I'd say the important thing though is to enjoy your time creating whatever you envision, and just focus on what you're enjoying in the moment! String enough days like that together and before you even know what happened, you'll have a game. Passion and persistence are really the secret ingredients for making it all come together. Keep it fun though too! It doesn't have to feel like work, though some days it might. Also remember to give yourself rests too, especially on days when you really aren't feeling motivated or creative enough to make progress. Forcing yourself too much during times like that will start to come through in what you create, and you might feel unsatisfied with the end result in the long run. It's okay to rest, even for long stretches of time if you need it, just stay the course and keep at it little by little! That'd be my advice in a few paragraphs at any rate!
Anyway, back to your comments. I had to make at least one way into the mansion that didn't require any condition to be met so it could be used no matter what took place in a given playthrough. The way this game was designed, because each person is able to play the game a bit differently, there were a lot of possible ways to experience the sequence of events. Possibilities also include things like skipping characters entirely if people just happened to miss them, and other situations where your options for entering into the mansion become restricted. It goes without saying that it would have been a bad experience for players and a poor design oversight to get stuck in the game with no way in or out of the mansion from no real fault of their own.
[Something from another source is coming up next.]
Computed values

optB88-vdW predicts that As1 Ba1 Cd1 F1 (P4/nmm) has a cell volume per atom of 24.2 Å3/atom. SevenNet-l3i5 (machine-learned potential) gives Ca1 Mn2 Sb2 (P-3m1) (at 4 gigapascals) a cell volume per atom of 21.1 Å3/atom. DFT-PBEsol gives C1 Si7 (P-43m) (-3% biaxial strain parallel to (001)) a cell volume per atom of 16.5 Å3/atom. PBE+D3(BJ) gives Ge3 Si2 Sn3 (Pmm2) (+2% [010] uniaxial strain) a cell volume per atom of 27.2 Å3/atom. DFT-r2SCAN predicts that Al1 As8 In7 (Pmm2) (+3% biaxial strain parallel to (001)) has a cell volume per atom of 28.4 Å3/atom. PBE+D3 predicts that Cs2BaPbCl6 (P4/mmm) (at 6 GPa) has a cell volume per atom of 33.3 Å3/atom. DFT-PBEsol gives Bi3 Ga2 In1 (P3m1) (-0.8% biaxial strain parallel to (0001)) a cell volume per atom of 33.4 Å3/atom. PET-OMAD-S (machine-learned potential) predicts that N4 Ta1 W3 (Amm2) (+1% biaxial strain parallel to (001)) has a cell volume per atom of 10.4 Å3/atom. rev-vdW-DF2 predicts that Mo1 S4 W1 (P-3m1) has a cell volume per atom of 17.9 Å3/atom. r²SCAN+rVV10 predicts that La1 Li1 O4 V1 (P4/nmm) (magnetic moments reversed on every other (100) plane) has a cell volume per atom of 11.5 Å3/atom. CHGNet 0.3.0 (machine-learned potential) predicts that Cd1 Mg1 S2 (P3m1) has a cell volume per atom of 24.7 Å3/atom. GFN1-xTB (tight binding) predicts that BC8 elemental tin has a cell volume per atom of 30.0 Å3/atom. Experiment gives Sn (I41/amd) a volume of 27.05 Å³/atom (diffraction). SevenNet-l3i5 (machine-learned potential) gives orthorhombic tritantalum pentanitride a cell volume per atom of 13.0 Å3/atom. As measured, it has a volume of 12.73 Å³/atom (diffraction). DFT-PBE gives NiCO3 (R-3c) (no spin) a cell volume per atom of 9.1 Å3/atom. Experimentally, NiCO3 (R-3c) has a volume of 8.98 Å³/atom (diffraction). DFT (LDA) predicts that SnGe3Se3Te (Pm) has a cell volume per atom of 23.9 Å3/atom. MACE-MPA-0 (machine-learned potential) gives Mg1 O2 Zn1 (Ima2) a cell volume per atom of 12.3 Å3/atom. MACE-MPA-0 (machine-learned potential) gives Al2 La1 O6 Y1 (R32) (-0.8% biaxial strain parallel to (0001)) a cell volume per atom of 10.7 Å3/atom. PBE+U predicts that B4 Eu1 Pd4 (P4$_2$/n) has a cell volume per atom of 13.6 Å3/atom. PET-OMat-S+D3(BJ) (machine-learned potential) predicts that Al1 In1 N2 (P3m1) has a cell volume per atom of 13.0 Å3/atom. DFT-PBEsol gives PbSrHfNbO6 (F-43m) (-1.5% biaxial strain in the (001) plane) a cell volume per atom of 13.1 Å3/atom. DFT-PBE gives Mo1 Ti1 (R-3m) (at 6 gigapascals) a cell volume per atom of 15.8 Å3/atom. MACE-MPA-0 (machine-learned potential) predicts that cubic strontium titanium trioxide (Pm-3m) (Pm-3m starting model) has a cell volume per atom of 12.3 Å3/atom. In experiments on it, the volume is 11.91 Å³/atom (diffraction). DFT-r2SCAN gives Al1 Si3 Ti4 (Pm) a cell volume per atom of 15.3 Å3/atom. DFT-PBE predicts that fluorite-type platinum dialuminide (Fm-3m) has a cell volume per atom of 17.5 Å3/atom. When it is measured, the volume is 17.20 Å³/atom (diffraction). DFT-PBEsol predicts that O10 Sb1 Ta3 (P4mm) has a cell volume per atom of 18.7 Å3/atom. DFT-PBE predicts that InScN2 (P3m1) has a cell volume per atom of 15.5 Å3/atom. PET-OMAD-S (machine-learned potential) predicts that Ge3 Si1 (P-3m1) has a cell volume per atom of 22.0 Å3/atom. r²SCAN+rVV10 predicts that Mo1 O9 W2 (Cmmm) (+1.5% [001] uniaxial strain) has a cell volume per atom of 15.0 Å3/atom. PET-MAD-S 1.6 (machine-learned potential) gives Ge2 Y1 (P6/mmm) a cell volume per atom of 21.4 Å3/atom. DFT-PBEsol gives TiNbO4 (Pmma) (-2.25% uniaxial strain along [010]) a cell volume per atom of 17.9 Å3/atom. DFT-PBEsol predicts that Cd3 S4 Sn1 (Pm-3m) has a cell volume per atom of 20.4 Å3/atom. DFT-PBE predicts that CoNi2B3 (Cmcm) has a cell volume per atom of 8.0 Å3/atom.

That last bit of your comment sounds a bit unusual... it might be a bug and I'm curious to know more about what exactly you're experiencing there. Once you have both the Princess Doll and the Tiny Dragon curiosities in your possession, it should play out the scene properly when you pick up the toy soldier using your sense abilities during the encounter. It sounds like it's not doing that for you however. What are you seeing after the dragon disappears? Does the game act like you haven't gotten the Princess Doll curiosity at all?
Off the top of my head, I'm wondering if it has something to do with the fact that you partially progressed the scene before having the Princess Doll, then went back to get it, and now it has perhaps messed up the event's usual progression somehow. I was fairly certain that I accounted for that sort of possibility in the way I set it up, but it's possible some issue eluded my testing. Any other details about what exactly you're seeing and doing during that encounter would be helpful for me to try and narrow down the possible issues.